Remove deferred BufferLocation updates for drawIndexedIndirect

Instead of using BufferLocation as another layer of indirection,
the indirectBuffer can be set directly on the indirect command.
This makes the indirect validation a bit simpler, but introduces
additional lifetime dependencies in that the indirect draw validation
MUST be encoded while the DrawIndexedIndirectCmds it references
are still valid.

Bug: dawn:809
Change-Id: I1ef084622d8737ad5ec1b0247bf9062712e35008
Reviewed-on: https://dawn-review.googlesource.com/c/dawn/+/67241
Commit-Queue: Austin Eng <enga@chromium.org>
Reviewed-by: Corentin Wallez <cwallez@chromium.org>
This commit is contained in:
Austin Eng
2021-11-02 18:23:49 +00:00
committed by Dawn LUCI CQ
parent d4b9cda056
commit 6abf1a1adb
18 changed files with 45 additions and 218 deletions

View File

@@ -226,7 +226,6 @@ namespace dawn_native {
// single pass as possible.
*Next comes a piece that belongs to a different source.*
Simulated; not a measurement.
{"formula": "CoGaAlS4", "space_group": "P4_122", "property": "magnetic ground state among collinear orders", "method": {"name": "r²SCAN", "program": "dft", "known_error": "On insulators without a U in our tests, it told rightly whether a magnet has a net moment or is an antiferromagnet in 124 of 135, missed measured ordered moments by 0.4 μB on average, and gave an order to 9 of 22 that really have none. Its competing phases and elements may have used any of our builds. Put on one zero, their energies agreed within 0.13 meV per atom in nine of ten, but about one magnetic run in fifty ended in another state."}, "notes": ["The moments are spins alone, and a site's is that within a sphere whose radius is about 0.4 of its atom's shortest bond.", "A label such as S2 counts that element's sites, in the structure's order."], "caution": "Some of these results are doubtful; see the notes after them.", "structure": {"cell": {"a": 7.082, "c": 9.965}, "sites": [["Co", "4a", 0, 0.2443, 0], ["Ga", "4c", 0.2531, 0.2531, 0.375], ["Al", "4b", 0.5, 0.244, 0], ["S", "8d", 0.0138, 0.2531, 0.7565], ["S", "8d", 0.2529, 0.479, 0.9909]], "relaxed_in": "r²SCAN", "starting_structure": "a calculated one from the Open Quantum Materials Database"}, "values": {"magnetic_order": "antiferromagnetic", "kind_of_order_is_decided_in_this_method": true, "net_moment_μB_per_formula_unit": 0.0, "site_moments_μB": {"Co": [2.42, -2.42], "S2": [0.03, -0.03]}, "list_of_orders": [{"order": "the ground state's order (spins opposed in all of the Co–Co pairs at 3.49 Å and 1/3 at 6.15 Å)", "energy_meV_per_magnetic_atom": -31}, {"order": "spins opposed in half of the Co–Co pairs at 3.49 Å and 1/3 at 6.15 Å", "energy_meV_per_magnetic_atom": -27}, {"order": "spins opposed in all of the Co–Co pairs at 3.49 Å and 2/3 at 6.15 Å", "energy_meV_per_magnetic_atom": -21}, {"order": "spins opposed in none of the Co–Co pairs at 3.49 Å and all at 6.15 Å", "energy_meV_per_magnetic_atom": -15.8}, {"order": "parallel spins", "energy_meV_per_magnetic_atom": 0}]}, "ground_state": {"method": "r²SCAN", "program": "dft", "energy_above_hull_meV_per_atom": 45}, "notes_on_the_results": {"notes": ["By their coarse meshes of k-points, the list's energies can be several meV off.", "Spins are opposed in all of the Co–Co pairs at 3.49 Å.", "This is the lowest state found from 20 collinear starts. The list's distances and energies, per Co, are from rougher runs with fewer k-points, on one structure close to the final one. With the two compared states relaxed and with the full k-points, this state lies 29 meV per Co below parallel spins. The list leaves out further states, from −14.4 up.", "Without a U, the gap in r²SCAN of a compound with moments on an open d shell can be several times too narrow."]}}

Batches can be grouped together as long as they're validating
// data from the same indirect buffer, but they may still be split into multiple passes if
// the number of draw calls in a pass would exceed some (very high) upper bound.
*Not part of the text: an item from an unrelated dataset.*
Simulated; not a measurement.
{"formula": "RbNbBr6", "space_group": "F-43m", "property": "orbital make-up of the electronic states", "method": {"name": "r²SCAN+rVV10, with Löwdin's projections of the states", "program": "our DFT code", "known_error": "In our tests on 61 crystals, our DFT code and VASP agreed within 0.05 eV on a centre and 1 point on a share nine times in ten, but another choice of orbitals often changes a share by 10 to 60% of itself, and typically moves a centre by 0.1 eV, or by 0.3 for an early metal's d and 0.7 for a metal's p."}, "notes": ["Our DFT code projects the states on free atoms' orbitals, made orthogonal by Löwdin's method, and our own script averages over energy, so counts and shares are approximate.", "A shell's centre is the mean energy of the middle 80% of its filled states, over all its element's atoms, and its marks are the means around their 10% and 90% points. Its count includes its share of the bonds, so a formally empty shell has one too.", "Energies are from the valence-band top, and states are counted down to −17 eV. A shell may have gaps between its marks, so its centre is a mean and needn't be a level. Weight in a distant band can pull a mark far out, and the centre too.", "The shares of the highest filled and the lowest empty state are means over any states that are degenerate with them. Those within 0.3 eV can differ, since a flatter band nearby can outweigh that state.", "The rest of the states lies in shells that aren't named, such as most elements' outer s, or in no orbital, as between the atoms. Most metals' empty p shells aren't projected on, so their neighbours' counts and shares take in part of that weight.", "These states are calculated without spin–orbit coupling, which would split Br 4p and Rb 4p.", "The remaining notes are on the crystal's structure and ground state.", "The gap of a halide in r²SCAN+rVV10 is typically 25 to 35% too narrow, by our tests."], "caution": "The crystal's structure or ground state is in some doubt; see the notes after the results.", "values": {"filled_shells": {"Rb 4p": {"electrons_per_atom": 6.0, "centre_eV": -9.52, "lower_mark_eV": -9.6, "upper_mark_eV": -9.5}, "Nb 4d": {"electrons_per_atom": 3.6, "centre_eV": null, "lower_mark_eV": null, "upper_mark_eV": -2.4}, "Br 4p": {"electrons_per_atom": 5.3, "centre_eV": -1.68, "lower_mark_eV": -3.3, "upper_mark_eV": -0.4}}, "shares_within_0.3_eV_of_the_valence_band_top_percent": {"Br 4p": 100}, "shares_within_0.3_eV_of_the_conduction_band_bottom_percent": {"Nb 4d": 68, "Br 4p": 28, "the rest": 4}, "shares_of_the_highest_filled_state_percent": {"Br 4p": 100}, "shares_of_the_lowest_empty_state_percent": {"Nb 4d": 71, "Br 4p": 23, "the rest": 5}}, "structure": {"cell": {"a": 10.413}, "sites": [["Rb", "4a", 0, 0, 0], ["Nb", "4c", 0.25, 0.25, 0.25], ["Br", "24g", 0.0073, 0.25, 0.25]], "relaxed_in": "r²SCAN+rVV10", "starting_structure": "a calculated one, made by putting other elements into a structure from the Materials Project or the Crystallography Open Database and relaxing it with the learned potential PET-OMat"}, "ground_state": {"method": "r²SCAN+rVV10", "program": "our DFT code", "energy_above_hull_meV_per_atom": 30, "magnetic_order": "none"}, "notes_on_the_results": {"notes": ["Part of Nb 4d lies far down, among the s bands, which pull its lower mark down to −9.1 eV, and can pull its centre too, which comes out at −3.14 eV, so neither is given as a value.", "The highest energy at which Rb 4p holds most of the states is −9.46 eV, and the next band begins 5.25 eV above that.", "The remaining notes are on the crystal's structure and ground state.", "The crystal lies 30 meV per atom above another structure of this formula, one built by analogy with a form of RbNbCl₆, in space group C2/c."]}, "run_times": {"this_property": ["Our DFT code, r²SCAN+rVV10 single point with density of states (8 atoms, 4×4×4 k-mesh, 9×9×9 k-mesh for the density of states): 12 s on 16 vCPUs (AMD EPYC)."]}}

uint64_t numTotalDrawCalls = 0;
size_t validatedParamsSize = 0;
std::vector<Pass> passes;
IndirectDrawMetadata::IndexedIndirectBufferValidationInfoMap& bufferInfoMap =
@@ -257,7 +256,6 @@ namespace dawn_native {
newBatch.clientIndirectOffset = minOffsetAlignedDown;
newBatch.clientIndirectSize =
batch.maxOffset + kDrawIndexedIndirectSize - minOffsetAlignedDown;
numTotalDrawCalls += batch.draws.size();
newBatch.validatedParamsSize = batch.draws.size() * kDrawIndexedIndirectSize;
newBatch.validatedParamsOffset =
@@ -306,10 +304,7 @@ namespace dawn_native {
DAWN_TRY(validatedParamsBuffer.EnsureCapacity(validatedParamsSize));
usageTracker->BufferUsedAs(validatedParamsBuffer.GetBuffer(), wgpu::BufferUsage::Indirect);
// Now we allocate and populate host-side batch data to be copied to the GPU, and prepare to
// update all DrawIndexedIndirectCmd buffer references.
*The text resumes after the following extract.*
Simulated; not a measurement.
{"formula": "ZrSe5", "space_group": "Cmcm", "property": "surface energy and work function", "of": {"face": "(0 1 0)", "termination": "2 Se, with ZrSe at 1.63 Å beneath it as cut"}, "method": {"name": "r²SCAN+rVV10 on a slab", "program": "dft", "known_error": "In our r²SCAN tests, work functions were 0.2 eV too low on average and up to 0.7 (37 faces of 16 crystals), and five elements' mean surface energies within 21% of measurement; compounds' are untested."}, "notes": ["The surface stress is rough: in our test on one face of a metal, it went from 0.8 to 1.9 N/m with the mesh and the thickness.", "Layers, chains or molecules can stay where the learned potential left them, with forces under the limit, so the outer atoms' moves are unsure.", "The cut breaks no bond between nearest neighbours.", "The slab is bare and stoichiometric. A learned potential (PET-OMat) chose its cut and starting positions, from which r²SCAN+rVV10 relaxed it. A reconstruction may have been missed, and no other thickness was tried."], "caution": "Some of these results are doubtful; see the notes after them.", "values": {"surface_energy_J_per_m2": 0.14, "cleavage_energy_meV_per_A2": 17.7, "work_function_eV": null, "tensile_surface_stress_averaged_over_directions_N_per_m": -0.1, "outer_atoms_move_out_from_slab_middle_A": {"Se": 0.01}}, "structure": {"cell": {"a": 3.705, "b": 13.807, "c": 12.355}, "sites": [["Zr", "4c", 0, 0.1762, 0.25], ["Se", "4c", 0, 0.8222, 0.25], ["Se", "8f", 0, 0.2825, 0.0601], ["Se", "8f", 0, 0.441, 0.6541]], "relaxed_in": "r²SCAN+rVV10", "starting_structure": "a calculated one, made by putting other elements into a structure from the Materials Project or the Crystallography Open Database and relaxing it with the learned potential PET-OMat", "slab": {"atoms": 24, "thickness_A": 13.8, "surface_cell": {"a": 3.7, "b": 12.35, "gamma": 90.0}}}, "ground_state": {"method": "r²SCAN+rVV10", "program": "dft", "energy_above_hull_meV_per_atom": 37, "magnetic_order": "none"}, "notes_on_the_results": {"notes": ["The crystal has next to no gap, but the slab has one of 0.38 eV, and its Fermi level is taken at the middle of that. So its levels are unreliable, and aren't given as values.", "The remaining notes are on the crystal's structure and ground state.", "The ground state's bands, in r²SCAN+rVV10, touch or overlap only slightly, and that functional can close a real gap."]}, "run_times": {"this_property": ["The learned potential PET-OMat, first guess at the structure, which DFT may not use (12 atoms): 8 s on 4 vCPUs (AMD EPYC).", "The learned potential PET-OMat, screening and relaxations of candidate slabs, 3 runs (at most 128 atoms): from 59 s (1 face) to 4.8 min (13 faces) on 16 vCPUs, summing to 9.1 min.", "r²SCAN+rVV10 relaxation in a fixed cell, 6 runs (cell with vacuum): from 24 s (24 atoms, 30 k-points, 5 steps) to 4.1 min (48 atoms, 20 k-points, 10 steps) on 16 vCPUs (AMD EPYC), summing to 14 min.", "r²SCAN+rVV10 single point, 10 runs: from 28 s (12 atoms, 750 k-points) to 3.9 min (48 atoms, 45 k-points, cell with vacuum) on 16 vCPUs (AMD EPYC), summing to 15 min.", "r²SCAN+rVV10 single point with band energies, 5 runs (cell with vacuum): from 39 s (24 atoms, 75 k-points, bands at 21 k-points) to 3.9 min (48 atoms, 45 k-points, bands at 14 k-points) on 16 vCPUs, summing to 11 min.", "Together these used 13 vCPU-hours.", "These runs were for 6 cuts of its faces together."]}}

std::vector<DeferredBufferLocationUpdate> deferredBufferLocationUpdates;
deferredBufferLocationUpdates.reserve(numTotalDrawCalls);
// Now we allocate and populate host-side batch data to be copied to the GPU.
for (Pass& pass : passes) {
// We use std::malloc here because it guarantees maximal scalar alignment.
pass.batchData = {std::malloc(pass.batchDataSize), std::free};
@@ -322,16 +317,13 @@ namespace dawn_native {
uint32_t* indirectOffsets = reinterpret_cast<uint32_t*>(batch.batchInfo + 1);
uint64_t validatedParamsOffset = batch.validatedParamsOffset;
for (const auto& draw : batch.metadata->draws) {
for (auto& draw : batch.metadata->draws) {
// The shader uses this to index an array of u32, hence the division by 4 bytes.
*indirectOffsets++ = static_cast<uint32_t>(
(draw.clientBufferOffset - batch.clientIndirectOffset) / 4);
DeferredBufferLocationUpdate deferredUpdate;
deferredUpdate.location = draw.bufferLocation;
deferredUpdate.buffer = validatedParamsBuffer.GetBuffer();
deferredUpdate.offset = validatedParamsOffset;
deferredBufferLocationUpdates.push_back(std::move(deferredUpdate));
draw.cmd->indirectBuffer = validatedParamsBuffer.GetBuffer();
draw.cmd->indirectOffset = validatedParamsOffset;
validatedParamsOffset += kDrawIndexedIndirectSize;
}
@@ -364,8 +356,6 @@ namespace dawn_native {
// Finally, we can now encode our validation passes. Each pass first does a single
// WriteBuffer to get batch data over to the GPU, followed by a single compute pass. The
// compute pass encodes a separate SetBindGroup and Dispatch command for each batch.
commandEncoder->EncodeSetValidatedBufferLocationsInternal(
std::move(deferredBufferLocationUpdates));
for (const Pass& pass : passes) {
commandEncoder->APIWriteBuffer(batchDataBuffer.GetBuffer(), 0,
static_cast<const uint8_t*>(pass.batchData.get()),